Graph drawing tools are also very underwhelming, they work pretty good for small graphs until you have something like 500 nodes or more, then eventually their output becomes complete incompressible or very difficult to look at it, they miss the ability to automatically organize those graph in hierarchical structures and provide a nice interface to explore them, we are used that everything around us have some kind of hierarchy, I think that is the same kind of problem that will need to be solved in order to have a generic graph data type, also this kind of thing will need to be implemented at the compiler level where those graph generic algos will be adapted to the generated hierarchy of structures, and if you add a theorem prover that can check that certain subgraph will always have certain structures you can statically generated those procedures and for the other super graphs those methods will be generated dynamically at runtime.So whoever solve the problem for generic graph drawing will have the ability or the insight to implement this too.
kjqgqkejbfefn|2 years ago
It's hard
Graphviz-like generic graph-drawing library. More options, more control.
https://eclipse.dev/elk/
Experiments by the same team responsible for the development of ELK, at Kiel University
https://github.com/kieler/KLighD
Kieler project wiki
https://rtsys.informatik.uni-kiel.de/confluence/display/KIEL...
Constraint-based graph drawing libraries
https://www.adaptagrams.org/
JS implementation
https://ialab.it.monash.edu/webcola/
Some cool stuff:
HOLA: Human-like Orthogonal Network Layout
https://ialab.it.monash.edu/~dwyer/papers/hola2015.pdf
Confluent Graphs demos: makes edges more readable.
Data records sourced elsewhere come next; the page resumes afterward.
DFT results

Cu(111) on TiO2(110) (brookite structure) by r2SCAN+rVV10 with HSE06 band edges -> electron barrier 0.437 eV
FePt(001) [P4/mmm] contact on GaN(11$\bar{2}$0) [P6$_3$mc] by r2SCAN+rVV10 with HSE06 band edges (remark: this method failed a lab check: a barrier's change between two metals on one substrate) -> electron barrier 0.793 eV, hole barrier 2.41 eV
TiN(100) [Fm$\bar{3}$m] contact on Rb$_2$P$_3$(111) [Fmmm] by r2SCAN+rVV10 with HSE06 band edges (remark: this method failed a lab check: a barrier's change between two metals on one substrate) -> electron barrier 0.621 eV, hole barrier 0.736 eV
Pnma FeB(001) on I41/a BaWO4(001) by r2SCAN+rVV10 with HSE06 band edges (remark: this method failed a lab check: a barrier's change between two metals on one substrate) -> electron barrier 1.83 eV, hole barrier 4.38 eV
Re(10$\bar{1}$0) [P6$_3$/mmc] contact on NdAlO$_3$(10$\bar{1}$1) [R$\bar{3}$c] by r2SCAN+rVV10 with HSE06 band edges (remark: this method failed a lab check: a barrier's change between two metals on one substrate; 4f levels left out) -> electron barrier 1.69 eV, hole barrier 3.99 eV
YNi$_2$(111) [Fd$\bar{3}$m] contact on GeO$_2$(101) [P4$_2$/mnm] by r2SCAN+rVV10 with HSE06 band edges (remark: this method failed a lab check: a barrier's change between two metals on one substrate) -> electron barrier -0.123 eV, hole barrier 3.87 eV
Fm-3m TiN(100) on I-42d CuBSe2(110) by r2SCAN+rVV10 with HSE06 band edges (remark: this method failed a lab check: a barrier's change between two metals on one substrate) -> electron barrier 0.819 eV, hole barrier 1.53 eV
Ir(001) coating on baddeleyite-structured ZrO$_2$(111) by r2SCAN+rVV10 with HSE06 band edges -> electron barrier 1.86 eV
TaO$_2$(100) [P4$_2$/mnm] contact on AlGaN$_2$(100) [Pmc2$_1$] [wurtzite (11-20)] by r2SCAN+rVV10 with HSE06 band edges (remark: this method failed a lab check: a barrier's change between two metals on one substrate) -> electron barrier 1.31 eV, hole barrier 3.08 eV
TiN(100) [Fm$\bar{3}$m] contact on LuNiSb(100) [F$\bar{4}$3m], coincidence cell 4 by r2SCAN+rVV10 with HSE06 band edges (remark: this method failed a lab check: a barrier's change between two metals on one substrate) -> electron barrier 0.275 eV, hole barrier 0.0694 eV
CuMnAs(110) [P4/nmm] contact on BaPdS$_2$(110) [Cmcm] by r2SCAN+rVV10 with HSE06 band edges (remark: this method failed a lab check: a barrier's change between two metals on one substrate) -> electron barrier -0.0962 eV, hole barrier 1.30 eV
P63/mmc Lu(0001) on R-3m Ba3Nb2O8(0001) by r2SCAN+rVV10 with HSE06 band edges (remark: this method failed a lab check: a barrier's change between two metals on one substrate) -> electron barrier 1.54 eV, hole barrier 4.65 eV
NiSb(10$\bar{1}$0) [P6$_3$/mmc] contact on InAs(110) [F$\bar{4}$3m] by r2SCAN+rVV10 with HSE06 band edges (remark: this method failed a lab check: a barrier's change between two metals on one substrate) -> electron barrier -0.283 eV, hole barrier 0.574 eV
CrO$_2$(100) [P4$_2$/mnm] contact on Mg$_3$NF$_3$(100) [Pm$\bar{3}$m] by r2SCAN+rVV10 with HSE06 band edges (remark: this method failed a lab check: a barrier's change between two metals on one substrate) -> electron barrier 3.82 eV, hole barrier 1.67 eV
ZrS$_3$ monolayer on an Ir(100) electrode by r2SCAN+rVV10 with HSE06 band edges (remark: the sheet didn't stay whole; this method failed a lab check: a barrier's change between two contacts, against spectra) -> electron barrier 0.306 eV, hole barrier 1.72 eV
film of NiGe on Si(111) by r2SCAN with HSE06 band edges -> electron barrier 0.482 eV, hole barrier 0.637 eV
P4/mmm TiAl(101) on R-3 Y6WO12(10-11) by r2SCAN+rVV10 with HSE06 band edges (remark: this method failed a lab check: a barrier's change between two metals on one substrate) -> electron barrier 0.208 eV, hole barrier 4.21 eV
HfN(100) [Fm$\bar{3}$m] contact on Cu$_3$PSe$_4$(010) [Pmn2$_1$] by r2SCAN+rVV10 with HSE06 band edges (remark: this method failed a lab check: a barrier's change between two metals on one substrate) -> electron barrier 0.377 eV, hole barrier 0.694 eV
Ti(0001) [P6$_3$/mmc] contact on Ba$_3$MgNb$_2$O$_9$(0001) [P$\bar{3}$m1] by r2SCAN+rVV10 with HSE06 band edges (remark: this method failed a lab check: a barrier's change between two metals on one substrate) -> electron barrier 0.283 eV, hole barrier 3.98 eV
Ag(001) on ZrO2(111) (baddeleyite structure) by r2SCAN+rVV10 with HSE06 band edges -> electron barrier 1.20 eV
Ag(111) [Fm$\bar{3}$m] contact on CaO(100) [Fm$\bar{3}$m] by r2SCAN+rVV10 with HSE06 band edges (remark: this method failed a lab check: a barrier's change between two metals on one substrate) -> electron barrier 3.06 eV, hole barrier 2.25 eV
Fd-3m LuIr2(100) on Pca21 ZrO2(100) by r2SCAN+rVV10 with HSE06 band edges (remark: this method failed a lab check: a barrier's change between two metals on one substrate) -> electron barrier 1.31 eV, hole barrier 4.19 eV
SnS$_2$ monolayer on a Td-WTe$_2$ electrode by r2SCAN+rVV10 with HSE06 band edges (remark: this method failed a lab check: a barrier's change between two contacts, against spectra) -> electron barrier 0.260 eV, hole barrier 2.20 eV
TiN(100) [Fm$\bar{3}$m] contact on MgSiAs$_2$(001) [I$\bar{4}$2d] by r2SCAN+rVV10 with HSE06 band edges (remark: this method failed a lab check: a barrier's change between two metals on one substrate) -> electron barrier 1.31 eV, hole barrier 0.451 eV
Ta(110) [Im$\bar{3}$m] contact on Ta$_2$O$_5$(100) [C2/c] by r2SCAN+rVV10 with HSE06 band edges (remark: this method failed a lab check: a barrier's change between two metals on one substrate) -> electron barrier 0.516 eV, hole barrier 4.17 eV; vs measured: Ta on Ta2O5: Schottky barrier for electrons 1.5 eV (passive film grown on the metal, in electrolyte, internal photoemission)
Mo(110) [Im$\bar{3}$m] contact on MoO$_3$(100) [Pnma] by r2SCAN+rVV10 with HSE06 band edges (remark: this method failed a lab check: a barrier's change between two metals on one substrate) -> electron barrier 0.139 eV, hole barrier 3.06 eV; vs measured: Mo on MoO3: Schottky barrier for electrons 0.19 eV (oxide or sulphide film on metal contact, Schottky emission I-V-T)
PtSi(011) [Pnma] contact on GeO$_2$(100) [P4$_2$/mnm] by r2SCAN+rVV10 with HSE06 band edges (remark: this method failed a lab check: a barrier's change between two metals on one substrate) -> electron barrier 0.313 eV, hole barrier 3.44 eV
Na(110) coating on baddeleyite-structured HfO$_2$(111) by r2SCAN+rVV10 with HSE06 band edges -> electron barrier 0.838 eV
film of Ir on Ge(110) by r2SCAN with HSE06 band edges -> electron barrier 0.518 eV, hole barrier 0.134 eV; vs measured: Ir on Ge: Schottky barrier for electrons 0.42 eV (300 K, n-type, highest reported value)
I4/mmm VNi3(101) on R-3m KBiS2(10-14) by r2SCAN+rVV10 with HSE06 band edges (remark: this method failed a lab check: a barrier's change between two metals on one substrate) -> electron barrier -0.758 eV, hole barrier 2.45 eV
Au(100) [Fm$\bar{3}$m] contact on LiI(100) [Fm$\bar{3}$m], coincidence cell 2 by r2SCAN+rVV10 with HSE06 band edges (remark: this method failed a lab check: a barrier's change between two metals on one substrate) -> electron barrier 2.90 eV, hole barrier 2.07 eV
InSe monolayer on a Nb$_2$CS$_2$ electrode by r2SCAN+rVV10 with HSE06 band edges (remark: this method failed a lab check: a barrier's change between two contacts, against spectra) -> electron barrier 1.57 eV, hole barrier 0.842 eV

https://www.aviz.fr/~bbach/confluentgraphs/
Stress-Minimizing Orthogonal Layout of Data Flow Diagrams with Ports
https://arxiv.org/pdf/1408.4626.pdf
Improved Optimal and Approximate Power Graph Compression for Clearer Visualisation of Dense Graphs
https://arxiv.org/pdf/1311.6996v1.pdf
samatman|2 years ago
Graphs straddle the line between code and data. For instance, any given program has a call graph, so in a real sense, the "generic graph algorithm" is just computation.
nine_k|2 years ago
Making things planar, or almost planar with few crossings and nice clustering of related nodes, is usually hard past a couple dozen nodes :(
hobofan|2 years ago
I think the problem is more that we are used to the illusion/delusion that everything is hierarchical. The problem that we then encouter is with graph drawing is that it has to try and reconcile the fact that things in practice are rarely really hierarchical, and it's hard to draw those lines of where the hierarchies are with mathematical rigor. And that problem gets worse and worse the less properties you are allowed to assume about the underlying graph structure (connectedness, cyclic/acyclic, sparse/dense).
In practice when you want build a UI that interacts with graphs it's often feasible to determine/impose one or two levels of meta-hierarchy with which you can do clustering (allows for reducing layout destroying impact of hairball nodes + improves rendering performance by reducing node count) and layout with fCOSE (Cytoscape.js has an implementation of that).